The dream of a grand Standard Gauge Railway (SGR) running from the port of Mombasa to Kisumu then Malaba and further into Uganda appears to have died at the Great Rift Valley’s escarpment.
The government is instead readying to start renovations on the old metre-gauge railway from Naivasha onwards, which is then expected to connect with the SGR at Suswa.
President Uhuru Kenyatta yesterday said the government would soon start undertaking works to refurbish the old railway as well as the construction of a new line between Suswa and Naivasha connecting SGR.
“To further enhance efficient transport and logistics network to Kisumu and Malaba, my administration will soon commence works on the restoration of the Metre Gauge Railway network from Maai Mahiu through Longonot to Kisumu and Malaba,” he said.
The President, who spoke when he launched the SGR freight service to Suswa from Syokimau, made no mention of extending SGR to Kisumu. The Government appears to have abandoned the plan after failing to secure funds to complete the phase.
The Kenya Railways Corporation had already undertaken a study on the route that the phase 2B of SGR would take. From Suswa, the railway would pass through Narok, Bomet, Kericho counties and terminate in Kisumu.
It had been projected to cost Sh350 billion, which in addition to the Sh327 billion (Mombasa-Nairobi) and Sh150 billion (Nairobi to Naivasha) would have pushed to more than Sh800 billion the cost of the project from Mombasa to Kisumu.
China and Kenya were ready to start negotiations for financing the last phase but never kicked off, with China insisting that Kenya needed to undertake a feasibility study on the entire railway line to establish its viability. Kenya on the other hand was reportedly pushing for friendlier loans and grants.

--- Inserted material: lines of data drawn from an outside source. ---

Calculated properties

HSEsol run on rock-salt vanadium mononitride, at 4 GPa finished: calculated electronic band gap = 0.00 eV; vs experiment: VN (NaCl type, Fm-3m) at ambient pressure: band gap = 0 eV (a metal, no gap)
HSEsol run on LaC2 (space group Fm-3m) finished: calculated electronic band gap = 0.00 eV; vs experiment: LaC2 (tI6 (CaC2 type), I4/mmm): band gap = 0 eV (a metal, no gap)
rev-vdW-DF2 run on S (space group Pnnm) finished: calculated electronic band gap = 1.94 eV; vs experiment: S (Fddd): band gap = 2.65 eV (298 K)
LDA run on ordered In0.5Ga0.5P (space group P3m1, No. 156) finished: calculated electronic band gap = 0.54 eV; vs experiment: In0.5Ga0.5P (alloy): band gap = 1.99 eV (13 K, direct)
r2SCAN+rVV10 run on Fe7Co (space group Fm-3m) finished: calculated electronic band gap = 0.00 eV
PBEsol run on ordered W0.5Mo0.5Pd2 (space group P4/mmm, No. 123), under +1.5% shear between [001] and [110] finished: calculated electronic band gap = 0.00 eV
DD-PBE0 run on gold cyanide (space group R3m, No. 160) finished: calculated electronic band gap = 4.48 eV
optPBE-vdW run on ordered W1.5Mo1.5Pt (space group P-4m2, No. 115), (001) in-plane biaxial strain of +2.4% finished: calculated electronic band gap = 0.00 eV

With r²SCAN, we obtain for simmonsite (AlF$_6$LiNa$_2$) an atomic volume of 10.3 Å³ per atom. As measured, AlF6LiNa2 (P21/c) has a volume of 10.65 Å³/atom (diffraction).
Calculations on BIr$_3$Sc (Pm$\bar{3}$m) with phonons alone in PBEsol, at 300 K yield an electronic mean free path ℓ at T = 300 K of 5.8 nm.
Calculations on Li2PdPtH2 (P4/mmm) with r²SCAN yield a mass density of 8.92 g/cm3, an energy above the lowest-energy combination of other phases of 17 meV per atom, a cohesive energy of 3.39 eV atom⁻¹ and a density of states at the Fermi level of 0.19 per eV per atom.
Calculations on NbS$_2$Se$_4$Ta (Pm) with r2SCAN+rVV10 yield a current spin polarisation (positive for majority spin) of 0.0 %, an rms group velocity of electrons at the Fermi energy of 7.84 10⁵ m/s, a min. plasma freq. over all directions of 1.58 eV, a ρλ product of 19.6 10⁻¹⁶ Ω m², a resistivity–mean free path product along the most favorable axis of 10.7 10⁻¹⁶ Ω m² and a resistivity scaling figure of merit ρ$_0$ × λ (worst axis) of 91.2 10⁻¹⁶ Ω m².
Calculations on Ca$_3$K$_2$Na$_7$O$_4$ (R$\bar{3}$m) with r²SCAN yield a net magnetization of 0.00 μ_B/atom.
With PBE, from the optical spectrum, we obtain for CaCd$_3$In$_4$ (P4/mmm) (wavelength: 532, thickness: 10) an intraband plasma energy ħω_p of 6.35 eV.
Calculations on ZnIn$_2$Se$_4$ (zinc indium selenide) (Amm2) with HSE yield a calculated band gap E$_g$ of 1.02 eV. In the lab, ZnIn2Se4 (defect chalcopyrite, I-4) shows a band gap of 1.82 eV (298 K).
With r²SCAN, we obtain for GaMgY (P$\bar{6}$2m) a −Re(ε)/Im(ε) at a wavelength of 300 nm of 0.42, a reflectance R at λ = 300 nm of 48 %, a luminous transmittance in daylight (10 nm film) of 18 % and a reflectivity difference ΔR between polarisations at λ = 300 nm of 1 points.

the study of a defect (r²SCAN, against HSE06's band edges) gives a Zn interstitial defect (Znᵢ) in Bi2 Mg4 O9 [P3̄c1] a defect formation energy at mid-gap under the most favorable growth conditions of 0.53 eV and a ΔEf of the interstitial (EF at mid-gap, μ of the pure element) of -2.63 eV.

r²SCAN predicts that Ge1 Hf1 Pd1 [P2₁/m] has a density of 11.80 g cm⁻³, a decomposition energy (negative if stable) of -123 meV per atom, a cohesive energy Ec of 5.64 eV atom⁻¹ and a density of states at the Fermi energy of 0.21 per eV per atom.

r²SCAN+rVV10 predicts that AgAsS2 [R-3] has a net spin moment of 0.00 μB per atom.

HSE06 predicts that CuZr12Sn3O32 [I-43m] has a computed bandgap energy of 2.08 eV.

r²SCAN+rVV10 gives Co1 In2(011) [Fddd] a surface energy per unit area of 0.95 J/m^2.

r²SCAN+U+rVV10 gives Ba1 Gd2 Ni1 O5 [Immm] an atomic volume of 13.9 Å³/atom. In experiments on it, the volume is 14.07 Å³/atom (diffraction).

r²SCAN+rVV10 gives Rb2 S1 Se1 [Cmcm] a density of 3.47 g cm⁻³, a decomposition energy (negative if stable) of 31 meV per atom and a cohesive energy Ec of 2.94 eV atom⁻¹.

r²SCAN+rVV10 gives Os2 Ta1 Ti1(110) [Fm3̄m] a surface energy per unit area of 2.76 J/m^2.

r²SCAN predicts that β-ThNi₂P₂(111) (spin-restricted) has a surface energy per unit area of 1.29 J/m^2.

r²SCAN predicts that Co3 Ge2 Mn1 [P3̄m1] has a net spin moment of 1.04 μB per atom.

r²SCAN predicts that Ge2 Ir2 U1(102) [P4/nmm] has an E_ads of H₂O (r2SCAN) of -0.75 eV, an E_ads of NH₃ (r2SCAN) of -0.96 eV and a H₂O adsorption energy minus NH₃ adsorption energy with the r2SCAN meta-GGA functional of 0.211 eV.

r²SCAN gives Hf2 Mn3 Ni1(112̄3) [R3̄m] a surface energy per unit area of 2.13 J/m^2.

r²SCAN+rVV10 predicts that Ba1 O3 Pb1 [Pnma] has a density of 7.58 g cm⁻³, a decomposition energy (negative if stable) of 119 meV per atom and a cohesive energy Ec of 4.65 eV atom⁻¹. Experimentally, Ba1 O3 Pb1 (perovskite type) has a density of 8.352 g/cm³ (X-ray cell volume).

the study of a defect (r²SCAN+rVV10, against HSE06's band edges) predicts that As on Ge's site in GeAs4Se7 [P-3m1] has a defect formation energy at mid-gap under the most favorable growth conditions of 0.04 eV.

HSE06 with spin-orbit coupling where it matters, averaged at 300 K, over all directions predicts that Cd1 Cu4 S8 Sn2 Zn1 [P4̄2m] has an average hole effective mass (HSE06) of 0.88 m0.

r²SCAN+rVV10 predicts that kesterite-type Cu₂MgSnSe₄ has a shear modulus of 22 GPa and a Young's modulus of elasticity of 59 GPa.

r²SCAN predicts that Pt1 Si64 [R3̄m] has an E_form of 0.02 eV atom⁻¹.

r²SCAN gives Ti4CO5 [C2/m] an E_form of -2.75 eV atom⁻¹.

r²SCAN+U predicts that Ba15 Cu8 O24 V1 [C2] has an atomic volume of 17.0 Å³/atom.

r²SCAN+U predicts that F2 Ni1 O6 S2 [P3̄] (remark: the magnetic order is undecided) has a maximum on-site magnetic moment of 1.76 μ_B, a spontaneous magnetization of 0.16 T and a ferromagnetic stabilization energy relative to the lowest competing magnetic order of 0.0 meV per magnetic atom.

r²SCAN gives Cu in dilute solid solution in Nb2 Ta4 W3 [P3̄m1] a solution enthalpy ΔH_sol of copper of 0.50 eV, a Cu dissolution enthalpy under solute-saturated conditions of 0.53 eV, a change in crystal volume on incorporating a single copper impurity of -3.2 Å³ and a ΔH_sol(saturation) − ΔH_sol(elemental reference) of 0.03 eV.

r²SCAN gives a neutral Ni vacancy in YNiSi [Pnma] a ΔM_tot per vacancy of 0.00 μ_B.

r²SCAN+rVV10 gives a neutral Zn vacancy in Zn2Si2As3P [C2] (Zn-rich) an E_f of 2.70 eV.

HSE06 predicts that Fe-langasite Ba₃Fe₃SbSi₂O₁₄ has a computed bandgap energy of 4.03 eV.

The Cabinet Secretary Ministry of Transport James Macharia, while attending a summit in Beijing in September, last year, announced that the government had opted to upgrade the metre gauge railway between Naivasha and Kisumu and Malaba and link it with the SGR.
The ministry said it will cost Sh21 billion, of which Sh15 billion will refurbish the old track while connecting the SGR and the old tracks in Naivasha, a 43-kilometre stretch, is estimated to cost Sh6 billion.
Despite the push and pull with China in financing the phase to Kisumu as well as the general perception that the country has been overburdening Kenya with expensive loans, President Kenyatta referred to the Asian country as a constructive partner in Kenya’s socio-economic development.
The Sh6.9 billion Inland Container Depot (ICD) in Suswa has an annual loading capacity of two million tonnes, which the President said would help ease freight transportation, especially to neighbouring countries while relieving pressure from the Mombasa Port and Nairobi’s ICD.